I keep reading about letting go, surrendering, turning my will over, etc.

I KNOW I need to stop trying to control things. I'm pretty sure a big part of my drinking was in order to dramatically fall apart in public so that someone would rescue me - it's one of the ways I feel loved. Pretty much the only way. Now I need to rescue myself.

Letting go though. Like - intellectually, I get it. Emotionally - I have NO IDEA now to do that.

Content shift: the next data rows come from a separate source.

Cd1 Co2 Ge1 (space group Fm-3m) was studied in r2SCAN meta-GGA, where its V/N equals 13 Å3/atom.

Cd1 In2 (space group Fm-3m) was studied in r2SCAN meta-GGA, where its density of states within about 0.2 eV of the Fermi energy equals 0.370 states/eV per atom, its modulus of rigidity (Hill average) equals 6.17 GPa, its aggregate Young's modulus Y (VRH) equals 17.63 GPa, its C11 equals 48.02 GPa, its C12 equals 37.82 GPa and its C44 equals 7.01 GPa.

Within HSE06 hybrid DFT, N2 Sc1 Y1 (space group P4/nmm) (using the ScInN2 cell parameters) is found to have a theoretical band-gap energy of 0.9 eV.

In experiments on PbF2 (Fm-3m), the band gap is 5.0 eV (cubic). cubic lead difluoride was studied in DFT (PBE), where its theoretical band-gap energy equals 4.4 eV.

Within PET-OMAD-S (machine-learned potential), As1 Si1 W1 (space group P4/nmm) is found to have a compression modulus of 178 GPa.

In experiments on NbC (Fm-3m), the volume is 11.16 Å³/atom (diffraction). rock-salt NbC (space group Fm-3m) was studied in DFT (PBEsol), where its V/N equals 11 Å3/atom.

Si2 Sn2 Sr1 (space group P-3m1) was studied in DFT (PBE), where its V/N equals 27 Å3/atom.

antiperovskite Sc3InN was studied in AM05, where its density of states within about 0.2 eV of the Fermi energy equals 0.462 states/eV per atom.

Experimentally, KI (Fm-3m) has a = 7.052 Å (NaCl structure, x-ray diffraction) and a density of 3.13 g/cm³ (theoretical density). potassium iodide (space group Fm-3m) was studied in DFT (PBEsol), where its lattice parameter a equals 7.015 Å, its ρ_calc equals 3.195 g/cm^3, its mean nearest-neighbor separation equals 3.507 Å and its mean interatomic distance between potassium and its 6 nearest neighbouring atoms equals 3.507 Å.

Within PET-MAD-S 1.6 (machine-learned potential), LaAg3B2 (space group P6/mmm) is found to have a compression modulus of 111 GPa.

Measurements on BP (F-43m) find a smallest direct gap of 4.25 eV (film, photo- and electroreflectance). Within DFT (PBEsol), c-boron monophosphide is found to have a theoretical minimum direct energy gap of 3.374 eV.

Measurements on LiF (Fm-3m) find a band gap of 13.7 eV (rock salt, mostly low-temperature values). Within HSE06 hybrid DFT, LiF (space group Fm-3m) is found to have a theoretical band-gap energy of 11.6 eV.

Within DFT (PBEsol), caesium auride (space group Pm-3m) ((001) in-plane biaxial strain of +1%, no out-of-plane cell relaxation) is found to have an energy difference ΔE with respect to the unstrained lattice of 0.385 meV per atom and a mean biaxial stress (tension positive) of 0.326 GPa.

Within DFT (PBEsol), CaAl2Si2-type BaCd2As2 (space group P-3m1) (remark: without LO-TO splitting) is found to have a top zone-centre optical mode of 165 cm^-1.

ZrHfN2 (space group P-6m2) was studied in DFT (PBEsol), where its formation energy per atom equals -1.9 eV per atom.

YTlTe2 (space group R-3m) was studied in DFT (PBEsol), where its modulus of rigidity (Hill average) equals 21.66 GPa, its aggregate Young's modulus Y (VRH) equals 54.07 GPa, its C11 equals 62.17 GPa, its C12 equals 16.92 GPa and its C13 equals 26.12 GPa.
{"compound": "monoclinic zirconium trisulfide", "space_group": "P2₁/m", "system": "Zr-site Mg, substituted fraction x = 1/8", "method": "r2SCAN0", "theoretical gap between the highest occupied and lowest unoccupied levels [eV]": 2.015, "M_tot per cell [μB]": 2, "largest local magnetic moment (spin contribution) [μB]": 0.358}
{"compound": "monoclinic Pb₂As₃O₆Br", "space_group": "P2₁/m", "system": "As-site Sn (site 1 of 3), substituted fraction x = 1/12", "method": "r2SCAN0", "theoretical gap between the highest occupied and lowest unoccupied levels [eV]": 2.586, "M_tot per cell [μB]": 1, "largest local magnetic moment (spin contribution) [μB]": 0.374}
{"compound": "trigonal Hf₂TiS₂Se₄", "space_group": "P3m1", "method": "LDA", "theoretical gap between the highest occupied and lowest unoccupied levels [eV]": 0.000}
{"compound": "2H-zinc sulfide", "system": "Zn-site Cr, 12.5% Cr-doped", "method": "HSE06", "theoretical gap between the highest occupied and lowest unoccupied levels [eV]": 1.613, "M_tot per cell [μB]": 4, "largest local magnetic moment (spin contribution) [μB]": 3.469}
{"compound": "triclinic In₂Al₄PSb₅", "space_group": "P1", "system": "neutral vacant Sb site (site 1 of 5), 24-atom supercell", "method": "MS1", "theoretical gap between the highest occupied and lowest unoccupied levels [eV]": 0.000}
{"compound": "Cu2ZnSnSe4", "space_group": "I-42m", "method": "HSE06", "theoretical gap between the highest occupied and lowest unoccupied levels [eV]": 0.638}
{"compound": "monoclinic Ca₂AlBiO₆", "space_group": "P2₁/c", "system": "Bi-site Sn, substituted fraction x = 1/4", "method": "LDA", "theoretical gap between the highest occupied and lowest unoccupied levels [eV]": 0.000}
{"compound": "cubic nickel orthosilicate", "space_group": "Fd3̄m", "system": "Ni-site W, 12.5% W-doped", "method": "HSE06", "theoretical gap between the highest occupied and lowest unoccupied levels [eV]": 1.138, "M_tot per cell [μB]": 16}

Simulation summary

[DFT (r2SCAN)] LuYBi2 in R-3m, (10-14) surface plane, slab: large: E_ad of H using r²SCAN = 0.84 eV, CO adsorption energy (r2SCAN) = -0.80 eV, ΔE(H*) − ΔE(CO*) computed with r2SCAN = 1.63 eV
[r2SCAN+rVV10] NbSe2Br2 in P-1: B_0 = 27 GPa
[DFT (r2SCAN)] FeCo3Si8 in Pm-3m: density = 5.03 g/cm3, decomposition energy (negative if stable) = 54 meV/atom, crystal binding energy relative to isolated atoms = 5.00 eV/atom, electronic DOS g(E_F) = 0.49 per eV per atom
[r2SCAN+rVV10] LiYMgTe3 in P6322: calculated energy band gap = 1.66 eV
[DFT (r2SCAN)] Pd6AuAl in Cmcm: B_0 = 174 GPa
[DFT (r2SCAN)] BeAl2SiO6 in Cmcm: modulus of rigidity = 148 GPa, E-modulus = 363 GPa
[DFT (r2SCAN)] PdPtBi2Sb2 in P21, (100) surface plane: work function φ = 4.19 eV
[the study of a defect (r2SCAN+rVV10, against HSE06's band edges)] Sc2O2Se in P63/mmc, N(O): E_form (mid-gap Fermi level, growth conditions favoring the defect) = 0.25 eV
[DFT (r2SCAN)] Nb2Mo4GaSb in Pmmm: E_f = -0.17 eV/atom
[DFT (r2SCAN)] CsAg2VSe3S in Ama2: magnetic moment = 0.00 Bohr magnetons per atom
[hybrid DFT (HSE06)] LiAl2SbTe2 in I-4m2: calculated E_g (direct) = 1.96 eV, calculated band gap with SOC = 1.72 eV
[r2SCAN+rVV10] Ca2Bi10O17 in P1: density = 8.38 g/cm3, decomposition energy (negative if stable) = 38 meV/atom, crystal binding energy relative to isolated atoms = 4.29 eV/atom
[DFT (r2SCAN)] ReIr7 in Fm-3m, dilute Cu solute: solution energy of Cu = -1.16 eV, E_sol(Cu) at the solubility limit = -1.16 eV, ΔV per Cu atom = -2.1 Å³, heat of solution at saturation minus that from the element = 0.00 eV
[DFT (r2SCAN)] Ba2NbO4 in I4/mmm: V/N = 16.1 Å^3/atom
[HISS] Zn4O3S in I-42m: calculated electronic band gap at the HISS level = 3.12 eV, offset of the lowest direct gap above the band gap calculated with HISS = 0.00 eV
[DFT (r2SCAN)] NdTm3S6 in P21/m, (10-1) surface: specific surface energy = 0.82 J/m2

V2Pt9Ag (P4/mmm, No. 123), Ni substituting for Pt (site 1 of 4), 1 of 18 replaced by r2SCAN+rVV10 -> substitution energy 0.4 eV
LiNbO3-type ZnTiO3 (R3c), Ca substituting for Ti, 1 in 8 by DFT-HSE06 -> calculated widest gap near the Fermi level 3.622 eV, calculated gap between filled and empty levels 0.509 eV, net spin moment of the cell 2 μB, largest spin moment on one atom 0.284 μB [experimental value: undoped ZnTiO3 (R-3): band gap 3.06 eV]
Pd8AuSn2 (C2/m), (100) surface, 13.3 Å film by DFT (LDA) -> calculated band gap 0.0 eV
CdHg2Zn2Te5 (C2) by PET-OMAD-S (machine-learned potential) -> bulk modulus 43 GPa
SrPdIn4 (P21/m, No. 11), Au substituting for Pd, 1 of 4 replaced by rVV10 (remark: doubtful: it includes the strain energy of another functional's geometry) -> substitution energy 0.4 eV
Pb3Sn3Se2Te4 (P-1, No. 2) by DFT-HSE06 -> calculated widest gap near the Fermi level 0.457 eV, calculated gap between filled and empty levels 0.457 eV
Sr2Pt2Sn (C2/c) by SevenNet-l3i5 (machine-learned potential) -> shear modulus (Hill average) 20.17 GPa, Young's modulus (Hill average) 54.29 GPa, Poisson's ratio (Hill average) 0.346, longitudinal speed of sound in a polycrystal 3.114 km/s, transverse speed of sound in a polycrystal 1.512 km/s, elastic Debye temperature 171.3 K
Mg3Ga (R-3m, No. 166) by DFT-r2SCAN -> density of states within about 0.4 eV of the Fermi level 0.352 states/eV per atom
HfNb2CN2 (I4mm), (110) surface, 11.1 Å film by DFT-r2SCAN -> surface energy 1.5 J/m²
RuOsTe4 (P2/m, No. 10), neutral interstitial Os, supercell size: 24 atoms, reference: pure elements by DFT-r2SCAN -> defect formation energy 3.3 eV
Ba8ZnGa2 (P-1, No. 2), neutral H interstitial, supercell size: 33 atoms, reference: pure elements by DFT-HSE06 (remark: doubtful: it includes the strain energy of another functional's geometry) -> defect formation energy -0.8 eV
KLi2AcBi2 (P-3m1, No. 164) by DFT-HSE06 -> volume 32 Å³ per atom
Ge (germanium) (P-3m1, No. 164), substitutional Ir, 1 of 36 replaced by DFT-PBEsol -> calculated gap between filled and empty levels 0.000 eV
Ga2AlP2As (Pmm2, No. 25), neutral O interstitial, supercell size: 24 atoms, reference: pure elements by DFT-PBEsol -> defect formation energy -1.4 eV
ScMnNi3Cu3 (R3, No. 146) by DFT-r2SCAN -> volume 13 Å³ per atom
Co3Pd2Ni3 (P3m1, No. 156), Ag substituting for Ni (site 3 of 3), doped with 8.33% silver by DFT-PBEsol -> density of states within about 0.4 eV of the Fermi level 1.179 states/eV per atom, spin polarisation near the Fermi level -67.90 %, net spin moment of the cell 31.05 μB, largest spin moment on one atom 1.875 μB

Today I have something to let go of - well, a couple of things. Someone at work asked me a hard question in public. I felt a bit incompetent and humiliated. I've been internally raging over it and turning it over and over in my mind ever since. This person won't have given me a second thought - I'm sure - and there was no malice in their question. But I'm STILL mulling it over and having imaginary conversations with them in my head, where they are an idiot and unreasonable and I rein supreme with my wit and cleverness. I'm not comfy admitting that, but there it is.

The other thing I need to let go off is hurt. My husband is distant. I want him to hold me and pet me and say he's proud of me. Most nights he avoids me, sits in a different room, and chooses to sleep elsewhere. I could cry or say I was sick or pick a fight to get some attention or interaction. It's always worked in the past. But I have to accept he can make his own decisions, I need to respect them, nobody owes me affection, and then stop being angry at him because he isn't acting how I want him to act. I don't like that.

How to let go? Like, literally, if there is someone reading this who can give instructions for an idiot. I am willing.